Appellant argues in his fourth issue that the trial court erred in allowing witnesses Hernandez and Prado to testify as to inculpatory statements appellant made in their presence.   Appellant argues that these statements were privileged under the clergy communications privilege, section 90.505, Florida Statutes (1993), because the witnesses were, respectively, a Santeria priest and a novice Santeria priest.

 We find that appellant's claim as to Prado was not preserved for appellate review because the defense made no objection on these grounds when Prado testified.   As to Hernandez, we find no merit in appellant's claim that Hernandez' testimony concerning appellant's statements qualifies as a privileged communication.   Communications to a member of the clergy which are confidential and made for the purpose of seeking spiritual advice are privileged. § 90.505, Fla. Stat. (1993).   Assuming that Hernandez was a member of the clergy to whom appellant went for spiritual advice, we still must determine under section 90.505 whether appellant's communication to him was confidential.   Our review of the record indicates that Hernandez testified on direct examination that Hernandez' wife and children, in addition to appellant's girlfriend and her children, were present in the room at the time appellant made his statement concerning the crime.   On cross-examination, Hernandez testified that he met with appellant “[n]ot so privately.”   Section 90.505 explicitly defines confidential communications for the purpose of clergy privilege as those communications that are “made privately.” § 90.505(1)(b), Fla. Stat. (1993).   Thus, we find no abuse of discretion in the trial court's ruling against any claim to clergy communications privilege as to Hernandez because appellant's statement to Hernandez was made in the presence of others.

 In his fifth issue, appellant contends that the trial court erred in limiting the defense counsel's cross-examination of witnesses Prado and Hernandez which was designed to impeach their credibility.   Appellant contends that defense counsel should have been allowed to attempt to establish that Prado and Hernandez had violated religious oaths in talking to police about appellant's statements to them.   We have held that evidence of particular acts of ethical misconduct cannot be introduced to impeach the credibility of a witness.   The only proper inquiry into a witness's character for impeachment purposes goes to the witness's reputation for truth and veracity.   See Farinas v. State, 569 So.2d 425, 429 (Fla. 1990).   Allowing this testimony would violate sections 90.608, 90.609, and 90.610, Florida Statutes (1993), which prohibit impeachment by reference to specific bad acts other than convictions for felonies or misdemeanors involving dishonesty.   We find no error in the trial court's limitation of cross-examination of Prado and Hernandez on grounds that the defense questioning was irrelevant and thus no abuse of discretion as to this claim.

We find no reversible error in the guilt phase of appellant's trial.   We find that appellant's convictions are supported by competent, substantial evidence, and we affirm his convictions.


 Turning to the penalty phase, we discuss only appellant's ninth claim, which presents the dispositive penalty-phase issue as to appellant's individual culpability and the proportionality of the death sentence in this felony murder.   Appellant claims that, under Enmund-Tison, a death sentence is not appropriate because he was merely a getaway driver, not a triggerman in the crime.   Appellant contends that the trial court erred in finding that he was a major participant in the crime, and compares his role in the robbery-murder to that of the defendants in Enmund and Jackson v.

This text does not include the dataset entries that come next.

Si 5.232 1.288 20.944
Si 9.77 1.289 20.916
Si 2.955 2.58 20.906
Si 7.465 2.582 20.948
Mo 5.227 3.895 20.942
Mo 9.744 3.901 20.939
Si 7.489 5.222 20.92
Si 12.02 5.219 20.929
Si 5.214 6.508 20.929
Si 9.713 6.505 20.91
Mo 7.472 7.817 20.913
Mo 11.985 7.822 20.937
Si 4.09 0.629 23.184
Si 8.61 0.63 23.179
Mo 1.839 1.947 23.186
Mo 6.359 1.938 23.2
Si 4.109 3.254 23.194
Si 8.62 3.251 23.192
Si 6.342 4.544 23.211
Si 10.865 4.546 23.204
Mo 8.61 5.85 23.191
Mo 4.092 5.864 23.191
Si 6.357 7.169 23.186
Si 10.873 7.172 23.19
Si 9.747 1.285 25.424
Si 9.712 6.509 25.435
Mo 7.476 7.809 25.421
Si 5.231 1.304 25.481
Si 2.971 2.586 25.469
Si 7.467 2.599 25.474
Mo 5.215 3.919 25.458
Mo 9.735 3.909 25.471
Si 2.999 5.228 25.468
Si 7.481 5.203 25.492
Si 5.216 6.514 25.464
Mo 11.986 7.82 25.451
Mo 1.855 1.871 27.601
Mo 6.385 1.952 27.649
Si 10.928 4.458 27.575
Si 10.735 7.261 27.631
Si 4.045 0.6 27.738
Si 8.669 0.619 27.713
Si 6.325 4.573 27.747
Mo 4.063 5.872 27.708
Mo 8.646 5.854 27.698
Si 6.394 7.135 27.675
Si 8.615 3.151 27.779
Si 4.171 3.126 27.904
Si 7.132 0.395 29.585
Si 2.187 3.222 29.634
Mo 10.998 5.791 29.587
Si 8.939 4.43 29.78
Si 4.216 4.471 29.911

A slab (Mo25N36Si53Ta27), relaxed in r2SCAN with the first 30 atoms held:
141
Lattice="9.0347 0 0 4.4959 7.8367 0 0 0 36.56" pbc="T T F"
Ta 1.524 0.861 13.285
Ta 4.496 0.863 13.322
Ta 2.999 3.505 13.303
Ta 4.472 6.081 13.3
Ta 7.511 6.122 13.287
Ta 10.539 6.083 13.31
Ta 7.519 0.87 13.385
Ta 6.007 3.479 13.376
Ta 9.02 3.482 13.363
N 9.16 1.657 14.522
N 10.509 4.342 14.503
N 4.483 4.357 14.505
N 7.504 4.51 14.52
N 12.018 6.946 14.511
N 2.969 1.717 14.634
N 5.902 1.678 14.597
N 5.995 6.963 14.581
N 8.972 6.95 14.637
Si 9.589 1.343 16.235
Si 7.448 5.036 16.233
Si 5.285 6.551 16.226
Mo 7.471 7.817 16.174
Si 5.327 1.342 16.294
Si 2.987 2.552 16.283
Si 9.707 6.548 16.286
Mo 5.165 3.935 16.488
Mo 9.79 3.927 16.455
Mo 11.992 7.749 16.491
Si 11.974 5.192 16.64
Si 7.537 2.621 16.73
N 9.042 1.75 6.513
N 3.018 1.751 6.503
N 6.027 1.75 6.52
N 4.517 4.362 6.507
N 7.527 4.366 6.512
N 10.538 4.362 6.506
N 6.013 6.975 6.497
N 9.027 6.975 6.503
N 12.037 6.977 6.508
Ta 1.507 0.872 7.495
Ta 4.515 0.873 7.504
Ta 7.528 0.877 7.515
Ta 3.004 3.485 7.492
Ta 6.018 3.486 7.514
Ta 9.023 3.485 7.509
Ta 4.505 6.101 7.491
Ta 7.513 6.102 7.495
Ta 10.524 6.101 7.494
N 3.004 1.74 9.08
N 6.017 1.742 9.1
N 9.018 1.742 9.092
N 4.506 4.349 9.082
N 7.51 4.348 9.091
N 10.519 4.351 9.08
N 5.998 6.965 9.075
N 9.012 6.968 9.081
N 12.021 6.974 9.084
Ta 1.5 0.871 10.449
Ta 2.999 3.483 10.449
Ta 4.496 6.095 10.448
Ta 7.509 6.096 10.45
Ta 4.512 0.871 10.463
Ta 7.522 0.873 10.477
Ta 6.011 3.482 10.474
Ta 9.019 3.482 10.466
Ta 10.52 6.097 10.451
N 5.99 6.961 11.848
N 6.012 1.74 11.904
N 9.031 1.742 11.881
N 3.007 1.754 11.862
N 4.5 4.354 11.855
N 7.516 4.359 11.879
N 10.523 4.353 11.855
N 9.024 6.963 11.864
N 12.022 6.965 11.859
Si 6.377 7.183 18.545
Si 4.074 0.617 18.609
Mo 1.848 1.938 18.629
Mo 8.609 5.864 18.629
Si 8.633 0.6 18.668
Mo 6.339 1.929 18.704
Si 4.108 3.241 18.668
Si 10.848 4.54 18.712
Si 6.327 4.579 18.666
Mo 4.103 5.866 18.71
Si 10.863 7.177 18.669
Si 8.643 3.263 18.77
Si 5.235 1.288 20.946
Si 9.77 1.289 20.92
Si 2.955 2.58 20.907
Mo 5.229 3.895 20.935
Mo 9.745 3.901 20.937
Si 7.491 5.222 20.919
Si 12.02 5.219 20.932
Si 5.215 6.51 20.928
Si 9.716 6.506 20.91
Mo 7.473 7.819 20.91
Mo 11.988 7.824 20.933
Si 7.467 2.582 20.951
Si 4.093 0.629 23.184
Si 8.614 0.629 23.194
Mo 1.84 1.948 23.189
Mo 6.365 1.934 23.194
Si 4.11 3.253 23.187
Si 8.624 3.251 23.198
Si 6.344 4.546 23.204
Si 10.866 4.547 23.208
Mo 4.091 5.866 23.18
Mo 8.614 5.853 23.184
Si 6.357 7.171 23.185
Si 10.879 7.173 23.198
Mo 5.226 3.904 25.42
Si 9.709 6.506 25.438
Mo 7.474 7.817 25.413
Si 5.235 1.312 25.474
Si 9.755 1.294 25.46
Si 2.982 2.587 25.47
Si 7.484 2.596 25.481
Mo 9.739 3.91 25.475
Si 2.995 5.218 25.452
Si 7.484 5.206 25.472
Si 5.222 6.509 25.47
Mo 11.99 7.817 25.471
Mo 1.869 1.902 27.631
Si 10.988 4.474 27.602
Si 10.718 7.266 27.629
Si 4.056 0.64 27.703
Mo 6.394 1.946 27.652
Si 6.345 4.552 27.677
Mo 4.101 5.819 27.674
Mo 8.597 5.891 27.678
Si 6.385 7.154 27.704
Si 8.684 0.579 27.774
Si 4.197 3.213 27.888
Si 8.606 3.19 27.851
Mo 10.756 5.849 29.595
Si 6.961 0.473 29.664
Si 10.564 3.247 29.665
Si 8.589 4.55 29.863
Si 3.809 4.555 30.027
Si 4.297 6.888 30.141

State, 575 So.2d 181 (Fla. 1991).   In Enmund, the United States Supreme Court reversed a death sentence based on evidence that the defendant had no role in the robbery-murder other than that of a getaway driver.  Enmund, 458 U.S. at 785, 102 S.Ct. 3368.   In Jackson, this Court similarly reversed a death sentence in a case based on circumstantial evidence pointing to Jackson as merely a getaway driver.  Jackson, 575 So.2d at 192-93.

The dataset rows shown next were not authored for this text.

Se 3.895 2.326 13.125
Se 20.148 2.326 13.124
Se -1.947 5.697 13.126
Se 1.948 5.697 13.127
Se -2.01 12.713 13.145
Se 7.958 2.309 13.17
Se 12.023 2.306 13.18
Se 16.086 2.31 13.172
Se 5.977 5.773 13.193
Se 10 5.78 13.154
Se 14.046 5.78 13.162
Se 18.065 5.773 13.197
Se -3.988 9.209 13.176
Se 0.002 9.228 13.163
Se 3.988 9.211 13.181
Se 8 9.256 13.202
Se 12.023 9.27 13.174
Se 16.043 9.253 13.209
Se -6.016 12.722 13.197
Se 2.013 12.713 13.151
Se 6.015 12.723 13.202
Se 10.016 12.741 13.21
Se 14.027 12.74 13.212
Se -8.028 16.229 13.19
Se -4.021 16.208 13.173
Se 0.002 16.207 13.157
Se 4.023 16.206 13.177
Se 8.028 16.228 13.19
Se 12.022 16.206 13.202
Se -6.016 19.673 13.199
Se -2.011 19.677 13.199
Se 2.013 19.676 13.199
Se 6.017 19.672 13.198

A slab (In72NSe71, charge +2, net moment 3 μB), relaxed in r2SCAN+rVV10:
144
Lattice="24.0428 0 0 -12.0214 20.8217 0 0 0 21" pbc="T T F"
Se 0.003 2.315 7.743
Se 0.002 9.284 7.843
Se -5.984 19.651 7.842
Se 5.986 19.65 7.843
Se 4.018 2.306 7.869
Se 8.033 2.304 7.91
Se 12.025 2.309 7.893
Se 16.013 2.305 7.903
Se 20.025 2.304 7.873
Se -1.999 5.797 7.881
Se 2.002 5.798 7.866
Se 10.031 5.783 7.91
Se 14.017 5.782 7.899
Se 18.02 5.791 7.946
Se -4.007 9.274 7.909
Se 4.008 9.275 7.906
Se 8.02 9.267 7.907
Se 12.023 9.255 7.901
Se 16.026 9.263 7.902
Se -6.005 12.726 7.894
Se -2.001 12.738 7.879
Se 2.004 12.739 7.877
Se 6.009 12.729 7.892
Se 10.012 12.718 7.9
Se 14.031 12.716 7.905
Se -7.997 16.185 7.911
Se -3.993 16.19 7.879
Se 0.002 16.195 7.878
Se 3.997 16.19 7.877
Se 7.999 16.185 7.902
Se 12.02 16.181 7.948
Se -10.005 19.662 7.879
Se -1.991 19.658 7.877
Se 1.995 19.658 7.878
Se 10.004 19.66 7.868
Se 6.023 5.792 7.953
In -0.005 0.034 9.071
In -1.974 3.45 9.07
In 6.02 3.446 9.147
In 18.021 3.448 9.148
In 1.977 3.458 9.071
In -3.996 6.961 9.148
In 0.007 6.99 9.123
In 3.989 6.963 9.147
In -9.995 17.353 9.146
In 9.991 17.355 9.147
In -7.97 20.801 9.123
In 7.973 20.795 9.123
In 10.039 3.467 9.178
In 14.012 3.471 9.178
In 8.051 6.963 9.175
In 12.029 6.95 9.186
In 15.994 6.96 9.177
In -6.019 10.425 9.178
In -1.984 10.437 9.154
In 1.987 10.439 9.154
In 6.017 10.43 9.178
In 10.029 10.411 9.186
In 14.02 10.406 9.186
In 12.02 13.841 9.176
In -8.004 13.865 9.178
In -3.998 13.886 9.167
In 0.003 13.892 9.162
In 4.001 13.887 9.166
In 8.007 13.87 9.177
In -1.992 17.347 9.162
In 1.997 17.347 9.162
In -5.977 17.356 9.154
In 5.982 17.354 9.153
In -3.991 20.791 9.154
In 0.003 20.813 9.166
In 3.995 20.796 9.153
In -0.005 0.224 11.89
In -1.811 3.356 11.892
In 1.81 3.361 11.887
In 5.968 3.445 11.942
In 18.071 3.446 11.942
In -3.969 6.918 11.943
In 3.961 6.919 11.941
In 0.006 6.976 11.902
In -1.982 10.427 11.941
In 1.985 10.429 11.941
In 0.003 13.889 11.95
In -1.995 17.349 11.95
In 2 17.349 11.949
In -10.019 17.397 11.942
In -5.984 17.362 11.941
In 5.989 17.36 11.94
In 10.015 17.399 11.941
In -7.983 20.808 11.902
In -4.001 20.794 11.941
In 4.004 20.799 11.941
In 7.985 20.803 11.902
In 10.025 3.465 11.965
In 14.025 3.469 11.965
In 12.029 6.947 11.973
In 8.041 6.958 11.965
In 16.003 6.955 11.965
In -6.011 10.415 11.965
In 6.008 10.419 11.965
In 10.026 10.412 11.973
In 14.023 10.407 11.973
In -8.009 13.878 11.965
In -3.999 13.885 11.954
In 4.002 13.886 11.953
In 8.012 13.882 11.964
In 12.02 13.851 11.965
In 0.002 20.814 11.953
N 0.001 2.314 12.368
Se 3.896 2.312 13.133
Se 20.144 2.309 13.131
Se -1.945 5.692 13.124
Se 1.947 5.69 13.137
Se -10.069 19.762 13.125
Se 10.069 19.761 13.134
Se 7.984 2.303 13.191
Se 12.025 2.305 13.237
Se 16.06 2.303 13.199
Se 5.995 5.776 13.156
Se 10.021 5.778 13.237
Se 14.027 5.777 13.248
Se 18.047 5.775 13.164
Se -3.982 9.234 13.194
Se 0.002 9.245 13.228
Se 3.983 9.234 13.196
Se 8.01 9.26 13.24
Se 16.035 9.256 13.246
Se -6.002 12.729 13.238
Se -1.999 12.725 13.229
Se 2.002 12.725 13.231
Se 6.005 12.731 13.238
Se 10.012 12.729 13.246
Se 14.03 12.728 13.242
Se -8.019 16.227 13.191
Se -4.004 16.198 13.229
Se 0.002 16.195 13.232
Se 4.007 16.198 13.229
Se 8.021 16.227 13.199
Se 12.02 16.212 13.161
Se -6.018 19.671 13.228
Se -2.003 19.663 13.23
Se 2.007 19.663 13.229
Se 6.019 19.669 13.227
Se 12.023 9.255 13.257

A slab (In72NSe71, charge +2, net moment 1 μB), relaxed in r2SCAN+rVV10:
144
Lattice="24.0428 0 0 -12.0214 20.8217 0 0 0 21" pbc="T T F"
Se 0.005 2.344 7.803
Se 4.032 2.322 7.8
Se 20.019 2.323 7.801
Se -2.005 5.81 7.791
Se 2.015 5.81 7.787
Se 6.012 5.791 7.84
Se 18.036 5.79 7.832
Se -4.012 9.254 7.844
Se 0.007 9.268 7.819
Se 4.019 9.256 7.836
Se -8.002 16.184 7.837
Se 8.009 16.183 7.836
Se 12.026 16.175 7.835
Se -5.978 19.656 7.798
Se -1.993 19.673 7.836
Se 2.004 19.672 7.836
Se 5.986 19.654 7.799
Se 8.016 2.312 7.853
Se 12.028 2.311 7.869
Se 16.036 2.312 7.85
Se 10.016 5.782 7.917
Se 14.04 5.782 7.906
Se 8.013 9.264 7.876
Se 12.028 9.268 7.912
Se 16.037 9.26 7.863
Se -6.017 12.72 7.858
Se -2.006 12.727 7.886
Se 2.02 12.726 7.873
Se 6.023 12.722 7.85
Se 10.019 12.731 7.865
Se 14.032 12.729 7.861
Se -4.007 16.2 7.864
Se 0.007 16.207 7.884
Se 4.017 16.197 7.857
Se -9.98 19.648 7.918
Se 9.99 19.648 7.923
In 0.006 0.034 9.005
In 4.095 0.028 9.088
In 19.954 0.028 9.089
In 10.018 3.443 9.14
In 14.038 3.449 9.14
In 2.037 3.507 9.053
In 6.016 3.482 9.113
In 18.033 3.485 9.113
In 22.015 3.504 9.052
In -4.001 6.939 9.11
In 0.006 6.949 9.075
In 4.004 6.946 9.11
In 12.033 6.945 9.145
In 7.989 6.952 9.137
In 16.062 6.952 9.138
In -6 10.411 9.14
In -2 10.389 9.112
In 2.013 10.395 9.113
In 5.999 10.419 9.14
In 10.005 10.429 9.148
In 14.054 10.428 9.149
In -8.008 13.88 9.14
In -4.025 13.885 9.128
In 0.012 13.883 9.121
In 4.033 13.886 9.129
In 8.01 13.88 9.14
In 12.028 13.868 9.14
In 10.016 17.285 9.119
In 14.034 17.288 9.12
In -6.015 17.365 9.116
In -2.009 17.374 9.125
In 2.025 17.373 9.125
In 6.02 17.362 9.116
In -3.997 20.814 9.116
In 0.006 20.812 9.131
In 4.006 20.816 9.116
In 4.08 0.031 11.867
In 19.97 0.031 11.868
In 0.006 0.273 11.91
In -1.816 3.387 11.855
In 1.825 3.389 11.855
In 10.002 3.441 11.929
In 14.054 3.446 11.929
In 5.957 3.478 11.899
In 18.092 3.481 11.9
In -3.97 6.891 11.896
In 0.006 6.939 11.859
In 3.972 6.899 11.896
In 7.978 6.945 11.927
In 12.033 6.942 11.94
In 16.073 6.946 11.926
In -5.991 10.399 11.926
In -1.999 10.38 11.9
In 2.012 10.386 11.9
In 5.989 10.407 11.926
In 10.002 10.431 11.937
In 14.057 10.429 11.936
In -8.014 13.894 11.929
In -4.026 13.885 11.916
In 0.012 13.88 11.915
In 4.034 13.885 11.915
In 8.016 13.894 11.929
In 12.028 13.879 11.929
In 10.042 17.335 11.901
In 14.009 17.337 11.901
In -6.022 17.371 11.903
In -2.012 17.376 11.914
In 2.027 17.374 11.913
In 6.027 17.368 11.904
In -4.007 20.817 11.904
In 0.006 20.813 11.916
In 4.016 20.819 11.905
N 0.005 2.343 12.309
Se -10.052 19.754 13.016
Se 10.062 19.753 13.011
Se 3.9 2.327 13.126
Se 20.151 2.327 13.124
Se -1.942 5.699 13.127
Se 1.951 5.7 13.132
Se -2.005 12.712 13.143
Se 7.964 2.31 13.173
Se 12.028 2.308 13.188
Se 16.088 2.311 13.176
Se 5.98 5.774 13.19
Se 10.005 5.778 13.156
Se 14.051 5.778 13.167
Se 18.069 5.773 13.197
Se -3.983 9.209 13.176
Se 0.007 9.229 13.167
Se 3.991 9.212 13.185
Se 8.002 9.256 13.195
Se 12.028 9.268 13.172
Se 16.048 9.252 13.208
Se -6.012 12.721 13.197
Se 2.018 12.711 13.156
Se 6.018 12.724 13.205
Se 10.019 12.742 13.208
Se 14.032 12.74 13.213
Se -8.024 16.228 13.192
Se -4.018 16.207 13.169
Se 0.007 16.206 13.152
Se 4.027 16.204 13.177
Se 8.032 16.228 13.193
Se 12.026 16.207 13.205
Se -6.012 19.674 13.2
Se -2.007 19.679 13.198
Se 2.017 19.678 13.198
Se 6.02 19.672 13.199

A slab (In72NSe71, charge +2, net moment 1 μB), relaxed in r2SCAN+rVV10:
144
Lattice="24.0428 0 0 -12.0214 20.8217 0 0 0 21" pbc="T T F"
Se 0.077 2.27 7.478
Se 4.156 2.293 7.579
Se -9.923 19.545 7.57
Se 2.014 5.915 7.704
Se 9.914 19.596 7.702
Se 8.095 2.33 7.85
Se 6.048 5.814 7.818
Se -7.982 16.117 7.83
Se 12.02 16.152 7.826
Se -5.935 19.618 7.763
Se 10.069 5.788 7.922
Se -0.017 9.261 7.921
Se 4.005 9.285 7.911
Se 2.004 12.722 7.923
Se 6.002 12.724 7.94
Se 14.055 12.679 7.938
Se -3.976 16.141 7.925
Se 4.008 16.192 7.921
Se 7.985 16.182 7.914
Se -1.944 19.66 7.945
Se 5.998 19.677 7.918
Se 12.11 2.334 7.97
Se 14.096 5.77 8.024
Se 12.06 9.229 7.997
Se 16.08 9.199 8.028
Se 8.023 9.254 7.953
Se -5.979 12.639 7.957
Se -1.996 12.671 7.98
Se 10.019 12.71 7.97
Se 0.029 16.175 7.964
Se 2.055 19.683 7.987
Se 16.169 2.335 8.071
Se 18.113 5.739 8.085
Se -3.954 9.124 8.07
Se 20.305 2.356 8.427
Se -1.904 5.531 8.43
In 2.117 3.475 8.686
In -11.961 20.723 8.686
In -7.998 20.81 8.893
In 6.034 3.473 9.04
In -9.99 17.333 9.036
In 8.016 0.01 9.095
In 4.026 6.93 9.094
In -6.015 17.335 9.096
In 10.035 17.347 9.089
In 12.063 0.019 9.224
In 10.061 3.477 9.196
In 8.032 6.913 9.174
In 0.131 6.99 9.223
In 1.994 10.415 9.2
In 6.003 10.411 9.202
In 10.033 10.389 9.216
In -4.003 13.838 9.224
In -7.979 13.851 9.193
In 0.011 13.851 9.225
In 3.995 13.885 9.207
In 7.999 13.886 9.2
In 12.056 13.881 9.169
In -1.992 17.332 9.181
In 2.032 17.349 9.224
In 5.997 17.359 9.198
In 8.039 20.686 9.219
In 14.099 3.462 9.297
In 12.053 6.907 9.256
In 16.083 6.908 9.334
In -5.961 10.36 9.296
In -1.978 10.377 9.289
In 14.068 10.391 9.253
In 4.054 20.819 9.288
In -1.402 3.124 9.429
In 18.11 3.487 9.436
In 20.061 6.869 9.436
In 23.878 0.278 11.431
N -0.467 2.583 11.407
In 1.678 3.483 11.432
In 3.915 0.051 11.673
In 5.846 3.475 11.824
In -10.087 17.494 11.82
In 7.934 0.033 11.885
In 3.946 6.866 11.887
In -6.076 17.395 11.882
In 10.051 17.447 11.882
In 12.006 0.025 12.011
In 9.95 3.478 11.981
In 7.976 6.903 11.96
In 11.997 6.917 12.042
In 0.057 7.033 11.997
In 1.982 10.421 11.991
In 5.975 10.392 11.99
In 10.006 10.404 12.01
In 14.032 10.434 12.041
In -8.036 13.948 11.977
In -4.037 13.886 12.009
In -0.003 13.868 12.012
In 3.99 13.888 11.992
In 8.002 13.919 11.989
In 12.036 13.934 11.958
In -2.032 17.356 11.976
In 2.011 17.353 12.012
In 5.987 17.367 11.989
In 7.964 20.729 11.994
In 16.033 0.002 12.076
In 14.003 3.467 12.086
In 16.014 6.947 12.128
In -6.014 10.441 12.085
In -2.004 10.413 12.076
In 17.965 3.539 12.203
In 19.943 6.969 12.203
In -1.934 3.433 12.64
Se 3.667 2.362 12.883
Se -10.228 19.932 12.888
Se 7.854 2.337 13.145
Se 1.926 5.559 13.08
Se -6.16 19.747 13.072
Se 10.175 19.846 13.074
Se 5.936 5.736 13.179
Se 3.964 9.168 13.207
Se 7.986 9.226 13.233
Se 6.005 12.724 13.247
Se 10.026 12.757 13.212
Se -4.084 16.248 13.195
Se -0.026 16.207 13.244
Se -8.111 16.324 13.159
Se 8.066 16.276 13.199
Se 12.031 16.287 13.164
Se -2.089 19.699 13.178
Se 11.945 2.324 13.294
Se 9.962 5.774 13.282
Se 12.01 9.258 13.275
Se 2.006 12.721 13.288
Se -6.055 12.788 13.303
Se -2.023 12.754 13.298
Se 14.014 12.779 13.26
Se 4.011 16.192 13.288
Se 1.972 19.665 13.29
Se 19.996 2.215 13.388
Se 15.989 2.29 13.407
Se 13.989 5.783 13.359
Se -1.938 5.871 13.39
Se -4.007 9.303 13.408
Se 0.018 9.277 13.356
Se 16.016 9.286 13.353
Se 6.003 19.639 13.355
Se 17.986 5.812 13.522

A slab (In72NSe71, net moment 1 μB), relaxed in r2SCAN+rVV10:
144
Lattice="24.0428 0 0 -12.0214 20.8217 0 0 0 21" pbc="T T F"
Se 0 2.314 7.762
Se 4.019 2.311 7.844
Se 20.024 2.311 7.844
Se -2.007 5.795 7.844
Se 2.007 5.796 7.842
Se -10.01 19.657 7.845
Se 10.01 19.657 7.846
Se 8.015 2.317 7.889
Se 12.022 2.318 7.899
Se 16.028 2.317 7.89
Se 6.015 5.786 7.88
Se 10.019 5.785 7.903
Se 14.024 5.785 7.903
Se 18.029 5.786 7.881
Se -4.01 9.253 7.889
Se 0 9.268 7.858
Se 4.011 9.253 7.889
Se 8.016 9.254 7.903
Se 12.022 9.254 7.908
Se 16.027 9.254 7.903
Se -6.015 12.722 7.899
Se -2.005 12.727 7.884
Se 2.006 12.727 7.884
Se 6.015 12.722 7.899
Se 10.019 12.723 7.903
Se 14.024 12.723 7.903
Se -8.017 16.192 7.889
Se -4.006 16.192 7.884
Se 0 16.195 7.886
Se 4.006 16.192 7.885
Se 8.017 16.193 7.89
Se 12.021 16.19 7.881
Se -5.999 19.658 7.857
Se -2 19.665 7.884
Se 2.001 19.665 7.885
Se 5.999 19.658 7.858
In -0.001 0.024 9.083
In -1.985 3.459 9.08
In 1.984 3.461 9.079
In 0 6.948 9.119
In 4.001 6.931 9.15
In -8.008 20.818 9.119
In 8.007 20.818 9.119
In 12.021 0 9.165
In 6 3.47 9.15
In 10.015 3.469 9.174
In 14.028 3.469 9.175
In 18.044 3.47 9.151
In -4.001 6.932 9.151
In 8.01 6.938 9.172
In 12.022 6.94 9.181
In 16.033 6.938 9.172
In -6.008 10.409 9.174
In -2 10.41 9.152
In 2 10.41 9.153
In 6.009 10.409 9.174
In 10.017 10.411 9.181
In 14.026 10.411 9.181
In -8.015 13.884 9.174
In -4.007 13.881 9.164
In 0 13.881 9.16
In 4.007 13.881 9.165
In 8.015 13.884 9.175
In 12.022 13.886 9.173
In -10.022 17.361 9.15
In -6.009 17.355 9.153
In -2.004 17.352 9.16
In 2.004 17.352 9.161
In 6.01 17.355 9.154
In 10.023 17.361 9.152
In -4.01 20.819 9.152
In 4.01 20.819 9.153
In 4.004 0.003 11.903
In 8.003 0 11.937
In 12.021 0.001 11.949
In 16.04 0 11.939
In 20.039 0.003 11.903
In 0 0.216 11.887
In -1.816 3.361 11.882
In 1.815 3.362 11.882
In 5.949 3.467 11.935
In 18.095 3.467 11.936
In -3.973 6.889 11.936
In 0.001 6.935 11.902
In 3.973 6.888 11.935
In -1.998 10.401 11.937
In 1.998 10.401 11.937
In -4.008 13.881 11.948
In 0 13.878 11.945
In 4.008 13.881 11.949
In -10.046 17.405 11.935
In -6.016 17.361 11.938
In -2.007 17.353 11.945
In 2.007 17.353 11.946
In 6.017 17.361 11.939
In 10.046 17.406 11.936
In 10.001 3.467 11.96
In 14.042 3.467 11.96
In 8 6.932 11.957
In 12.022 6.937 11.966
In 16.043 6.932 11.958
In -5.999 10.398 11.959
In 6 10.397 11.96
In 10.015 10.413 11.966
In 14.028 10.413 11.966
In -8.02 13.897 11.959
In 8.02 13.897 11.96
In 12.022 13.897 11.958
N 0 2.314 12.378
Se 3.898 2.316 13.16
Se 7.969 2.315 13.208
Se 12.021 2.315 13.224
Se 16.074 2.315 13.208
Se 20.145 2.315 13.161
Se -1.95 5.688 13.159
Se 1.951 5.689 13.16
Se 5.988 5.771 13.222
Se 10.009 5.781 13.234
Se 14.034 5.781 13.234
Se 18.055 5.771 13.223
Se -3.986 9.215 13.208
Se 0 9.231 13.209
Se 3.986 9.214 13.208
Se 8.007 9.248 13.234
Se 16.036 9.248 13.234
Se 12.022 9.254 13.238
Se -6.011 12.724 13.224
Se -2.004 12.715 13.217
Se 2.004 12.715 13.217
Se 6.011 12.724 13.224
Se 10.02 12.733 13.234
Se 14.024 12.733 13.234
Se -8.038 16.233 13.208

In this case, the record shows that appellant was inside a getaway car during the robbery-murder at the Kislak National Bank. The record reveals and we find that appellant's degree of participation in the crime was similar to that of codefendant Abreu, a getaway driver who received a life sentence after a plea negotiation.   Additionally, this Court reversed the jury-override death sentence of codefendant San Martin, who was unarmed during the robbery-murder and whose role in the crime was to take the money tray from the bank tellers and to dispose of the guns.   We find that a death sentence for appellant, who did not directly participate in the actual killing, would be disproportionate relative to the life sentences of Abreu and San Martin, who also did not directly participate in the killing.

We find appellant's penalty-phase claims six through eight to be moot in light of our reversal of the death sentence.   Claims ten through twelve are procedurally barred because they were not preserved for appellate review.


For the reasons expressed, we affirm appellant's convictions, reverse his death sentence, and remand for a sentence of life in prison without possibility of parole.6

It is so ordered.

The majority holds that under Enmund v. Florida, 458 U.S. 782, 102 S.Ct. 3368, 73 L.Ed.2d 1140 (1982), and Tison v. Arizona, 481 U.S. 137, 107 S.Ct. 1676, 95 L.Ed.2d 127 (1987), a death sentence is not appropriate in this case because appellant was merely a getaway driver, not a triggerman, in the crime.   However, my close reading of the record reflects that, although appellant did serve as a getaway driver, he also played a far more extensive role in the robbery-murder and thus was a first-degree principal and a major participant.   Under these circumstances, a death sentence is proportional as compared with the codefendants' sentences and with those of other defendants convicted of first-degree murder.   I find no error in the jury's recommendation and the trial court's imposition of a sentence of death.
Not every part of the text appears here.